Find most similar words for OOV word

256 views Asked by At

I am looking for the most similar words for out-of-vocab OOV words using gensim. Something like this:

    def get_word_vec(self, model, word):
    try:
        if word not in model.wv.vocab:
            mostSimWord = model.wv.similar_by_word(word)
            print(mostSimWord)
        else:
            print( word )
    except Exception as ex:
        print(ex)

Is there are way to achieve this task? Options other than gensim also welcomed.

1

There are 1 answers

0
gojomo On

If you train a FastText model instead of a Word2Vec model, it inherently learns vectors for word-fragments (of configurable size ranges) in addition to full words.

In languages like English & many others (but not all), unknown words are often typos, alternate forms, or related in terms of roots and suffixes to knwon words.

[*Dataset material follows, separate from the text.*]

BiNi₂Te₃ (C2/m) | r2SCAN+rVV10 | V_zz(Bi) 26.2 ×10²¹ V/m² | quadrupole asymmetry parameter for bismuth 0.67 | magnitude of the Bi quadrupole coupling constant 267 MHz | position of the highest-frequency peak in the bismuth NQR spectrum 42.9 MHz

Thus, having vectors for subwords, then using those to tally up a good guess vector for an unknown word, can work well enough to be worth trying – better than ignoring such words, or using a totally random or origin-point vector.

There's no built-in way to try to extract such relationships from an existing set of word-vectors that isn't FastText/subword-based – but it'd be theoretically possible. You could compute edit distances to, or counts-of-shared-subwords with, all known words, & create a guess-vector by weighted combination of the N-closest words. (This might work really well with typos & rarer alternate spellings, but not as much for truly-absent novel words.)